Election years do not lend themselves to big legislative initiatives. Lawmakers are too busy seeking re-election to take potentially controversial stances that could cost them votes. Moreover, congressional leaders may well want to see how the elections affect Washington's balance of power before undertaking changes that require compromises.
An angry public could demand swift action. But even if Congress were to attempt to find common ground next year, the legislative maneuvering would unfold in the midst of the presidential contest, and White House aides acknowledge that it can't avoid becoming a part of the political debate.
They repeatedly point out that each of the eight Republican candidates have refused to endorse any deficit-reduction plan that contains any tax increases and that they reiterated that position en masse during a recent presidential debate.
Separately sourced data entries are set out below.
Q: What does GGA-PBEsol give for the (001) surface of CrTh2N3 in Immm?
A: The electron work function is 2.07 eV.

Task: estimate the r²SCAN result for KBaNbMoO$_6$ in No. 70.
Answer: E(lowest non-FM order) − E(FM) -44 meV per magnetic atom

Q: What does r²SCAN give for BaY$_3$InSi$_2$ in No. 6?
A: The ΔH$_f$ is -0.71 eV per atom.

Q: What does r²SCAN give for Ca$_4$N$_2$ClF in No. 166?
A: The ΔH$_f$ is -2.04 eV per atom.

Task: estimate the r²SCAN result for Li5MgMn2N3S in Pc.
Answer: volume 11.6 Å³ per atom

Task: estimate the r2SCAN+rVV10 result for Mg2WSe4 in P21/m.
Answer: crystal density 6.32 g/cm3, energy above the lowest-energy combination of other phases 96 meV per atom, crystal binding energy relative to isolated atoms 4.27 eV per atom and DOS(E$_F$) 0.03 per eV per atom

Q: What does r²SCAN give for CuMgAuO2 in Cccm?
A: The ΔH$_f$ is -1.20 eV per atom.

Task: estimate the r²SCAN result for Co$_5$Pd$_3$ in No. 123.
Answer: ΔH$_f$ 0.00 eV per atom

Q: What does r²SCAN give for Y$_2$In$_3$N$_5$ in No. 10?
A: The volume is 15.2 Å³ per atom.

Q: What does r²SCAN give for Be$_2$GeON$_2$ in No. 186?
A: The magnetic moment per atom is 0.00 μB per atom.

Task: estimate the r2SCAN+rVV10 result for ZnRh$_2$SnO$_6$ in No. 4.
Answer: ΔH$_f$ -1.37 eV per atom

Task: estimate the r²SCAN result for Tc$_4$CN in No. 187.
Answer: calculated VBM–CBM gap 0.00 eV

Q: What does r²SCAN give for Zr$_4$W$_2$Re$_7$ in No. 166?
A: The magnetic moment per atom is 0.00 μB per atom.

Task: estimate the r²SCAN result for the (111) surface of Ta24Os5Au3 in C222.
Answer: E$_{surf}$ 2.79 J/m²

Task: estimate the r2SCAN+rVV10 result for Ag$_2$SiSe$_3$ in No. 36 (non-spin-polarized).
Answer: crystal density 5.51 g/cm3 and crystal binding energy relative to isolated atoms 3.50 eV per atom

Q: What does r2SCAN+rVV10 give for NiZnAsBr in No. 6?
A: The crystal density is 5.86 g/cm3, the energy above the lowest-energy combination of other phases is 38 meV per atom, the crystal binding energy relative to isolated atoms is 3.30 eV per atom and the DOS(E$_F$) is 0.24 per eV per atom.

Q: What does r²SCAN give for Sr4TaP in P-3m1 (remark: the magnetic order is undecided)?
A: The site magnetic moment (max.) is 0.13 μ_B, the magnetization is 0.00 T and the modulus of the electron spin polarization P(E$_F$) is 5 %.

Q: What does r2SCAN+rVV10 give for Cd$_4$AlPTe$_4$ in No. 216?
A: The magnetic moment per atom is 0.00 μB per atom.

Task: estimate the r2SCAN+U result for Sr$_3$MnO$_5$ in No. 11.
Answer: ΔH$_f$ -2.74 eV per atom

Task: estimate the r²SCAN result for the (11$\bar{2}$4) Ca$_2$MnAl$_3$ surface in No. 194.
Answer: E$_{surf}$ 1.05 J/m²

Q: What does r²SCAN give for LiFeGe in No. 11?
A: The site magnetic moment (max.) is 2.72 μ_B, the magnetization is 0.00 T, the modulus of the electron spin polarization P(E$_F$) is 0.00 % and the E(lowest non-FM order) − E(FM) is -15 meV per magnetic atom.

Q: What does r²SCAN give for Ba$_5$YbIn$_4$F$_{24}$ in No. 83 (remark: the magnetic order is undecided)?
A: The magnetic moment per atom is 0.01 μB per atom.

Q: What does r2SCAN+rVV10 give for SnRu$_2$Se$_4$ in No. 62?
A: The ΔH$_f$ is -0.24 eV per atom.

Q: What does r2SCAN+rVV10 give for AgGaSnO$_2$ in No. 24?
A: The magnetic moment per atom is 0.00 μB per atom.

"The very men and woman who would occupy the Oval Office stood up on a stage and all raised their hand and said they would not accept a deal that had as its foundation $10 in spending cuts for every $1 in revenue," White House spokesman Jay Carney said this week.
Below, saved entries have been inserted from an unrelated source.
Computed values

r2SCAN meta-GGA gives tetragonal ordered Mg₀.₈Zn₀.₂Au (space group P4/mmm) a real part of the relative permittivity at 633 nm of -28 and an absorptive part ε2 of the complex permittivity for 633 nm light of 17.

r2SCAN meta-GGA gives SrPtZnGa2 (space group I-4m2) a real part of the relative permittivity at 633 nm of -9.2 and an absorptive part ε2 of the complex permittivity for 633 nm light of 11.

r2SCAN meta-GGA gives monoclinic Ag₂ZnAl (space group Cm) a real part of the relative permittivity at 633 nm of -10 and an absorptive part ε2 of the complex permittivity for 633 nm light of 24.

r2SCAN meta-GGA gives hexagonal Sc₃Pd₅Ag (space group P6₃/mcm) a real part of the relative permittivity at 633 nm of 3.1 and an absorptive part ε2 of the complex permittivity for 633 nm light of 12.

r2SCAN meta-GGA gives tetragonal Ba₂PtIn₇ (space group P4̄m2) a real part of the relative permittivity at 633 nm of -6.1 and an absorptive part ε2 of the complex permittivity for 633 nm light of 20.

r2SCAN meta-GGA predicts that tetragonal Ag₅Au₄Zn₄ (space group I4/m) has a real part of the relative permittivity at 633 nm of -16 and an absorptive part ε2 of the complex permittivity for 633 nm light of 7.1.

r2SCAN+rVV10 predicts that monoclinic BaAsF (space group C2/m) has a real part of the relative permittivity at 633 nm of 6.1 and an absorptive part ε2 of the complex permittivity for 633 nm light of 7.7.

r2SCAN meta-GGA predicts that tetragonal RhPd₂Pt (space group P4/mmm) has a real part of the relative permittivity at 633 nm of -22 and an absorptive part ε2 of the complex permittivity for 633 nm light of 25.

r2SCAN meta-GGA predicts that monoclinic Pd₈Si₂As (space group C2/m) has a real part of the relative permittivity at 633 nm of -0.88 and an absorptive part ε2 of the complex permittivity for 633 nm light of 18.

r2SCAN meta-GGA gives monoclinic La₄Ni₅Cu₂ (space group P2/m) a real part of the relative permittivity at 633 nm of 3.0 and an absorptive part ε2 of the complex permittivity for 633 nm light of 21.

r2SCAN meta-GGA gives ScHf3Mo8 (space group R3m) a real part of the relative permittivity at 633 nm of -0.42 and an absorptive part ε2 of the complex permittivity for 633 nm light of 40.

r2SCAN meta-GGA predicts that tetragonal Y₂Ni₃PdGe₄ (space group P4̄m2) has a real part of the relative permittivity at 633 nm of -4.1 and an absorptive part ε2 of the complex permittivity for 633 nm light of 13.

r2SCAN meta-GGA gives tetragonal CaIr₂Zn₂B (space group P4/mmm) a real part of the relative permittivity at 633 nm of 1.8 and an absorptive part ε2 of the complex permittivity for 633 nm light of 11.

r2SCAN meta-GGA predicts that tetragonal TiNi₁₂Sn₃ (space group P4/mmm) has a real part of the relative permittivity at 633 nm of -12 and an absorptive part ε2 of the complex permittivity for 633 nm light of 25.

r2SCAN meta-GGA predicts that monoclinic Y₃Pt₄In₂ (space group C2/m) has a real part of the relative permittivity at 633 nm of -4.4 and an absorptive part ε2 of the complex permittivity for 633 nm light of 12.

r2SCAN meta-GGA gives monoclinic YPd₂Zn₂ (space group P2₁/m) a real part of the relative permittivity at 633 nm of -7.6 and an absorptive part ε2 of the complex permittivity for 633 nm light of 11.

While Republicans have criticized Obama for not engaging directly in the supercommittee negotiations, his hands-off approach was calculated, coming in the aftermath of his own failed attempts to strike a deficit deal with House Speaker John Boehner, R-Ohio. In a gridlocked Congress, Obama is more likely to lose if he gets deeply involved.
The detachment allows him to set a clear dividing line for voters, one in which he can cast Republicans as protecting the rich. It's a stance that for now has political appeal. A number of recent public opinion polls show that up to two-thirds of Americans support raising taxes on individuals earning more than $1 million, and about half favor raising taxes on families earning at least $250,000 a year.
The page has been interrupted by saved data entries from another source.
Si(100)-(2×1), with one Cl on each dimer atom versus methylated amorphous SiO2 (a model of SiOCH), with 2.8 Si-CH3 and 1.4 OH per nm², initial uptake of tricarbonyl(2,3-dimethylbutadiene)ruthenium with no inhibitor, under 10 Pa of precursor
functional: transition-state theory on HSE06-D3(BJ)//r2SCAN+rVV10 (no better than guessing on published processes)
remark: r2SCAN+rVV10 missed its lab check on sticking probabilities; first steps on ideal surfaces, not a film's selectivity; one patch of a glass that a learned potential made; the limits are for a further step that takes 1 s or no time; the slab may have a lower form; this approach missed its lab check on selectivity; uptake on Cl-terminated Si may be too low; uptake on SiOCH may be too low
lower bound of the common logarithm of the Cl-terminated Si to SiOCH uptake-rate ratio at T = 250 °C: -4.7
lower bound of the common logarithm of the Cl-terminated Si to SiOCH uptake-rate ratio at T = 350 °C: -3.5
upper-bound log10 relative uptake rate on Cl-passivated Si with respect to SiOCH at 250 °C: -2.5
upper-bound log10 relative uptake rate on Cl-passivated Si with respect to SiOCH at 350 °C: -0.6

Computed values

With r2SCAN, we obtain for LiRhSe2 in P-3m1 (pressurized to 8 GPa) a theoretical smallest direct gap of 0.861 eV.

Calculations on Sc4As2SbSe in P2/m (under biaxial strain of +1.2% in the (001) plane) with r2SCAN yield a longest distance from As to its first shell of neighbours of 2.770 Å and a strain normal to the (001) plane of -0.918 %.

Even if some Republicans were disposed to negotiate a new deficit-reduction plan, Obama's sharpening of the lines between the parties could drive them away.
"If the president has decided that he is now in full campaign mode, that's going to make things very difficult in terms of finding common ground," said David Winston, a GOP strategist who advises House Republican leaders.
Eager to maintain pressure on Congress, Obama this week issued a veto threat against any efforts to change the automatic spending cuts triggered by the supercommittee's inaction.
Aides said Obama did not prefer those cuts, but he made it clear that the threat of such cuts was essential to get Congress to act.
"There will be no easy off-ramps on this one," Obama said Monday. "We need to keep the pressure up to compromise, not turn off the pressure. The only way these spending cuts will not take place is if Congress gets back to work and agrees on a balanced plan to reduce the deficit by at least $1.2 trillion."
Republicans pounced on the veto threat, portraying Obama as indifferent to deep Pentagon reductions.
Republican presidential candidate Rick Perry, the governor of Texas, said he found the veto threat "reprehensible." He added: "If Leon Panetta is an honorable man, he should resign in protest."
But Democrats, and Obama in particular, don't feel as vulnerable on defense as the party once was. Aides point to foreign policy advances, the killing of Osama bin Laden and other al-Qaida leaders, and the drawdown of forces from Iraq and Afghanistan as evidence that Obama has credibility on military issues.
But Carney this week also said that if critics worry about maintaining defense spending levels, "There is an easy way out here, which is be willing to ask the wealthiest Americans to pay a little bit more in order to achieve this comprehensive and balanced deficit-reduction plan."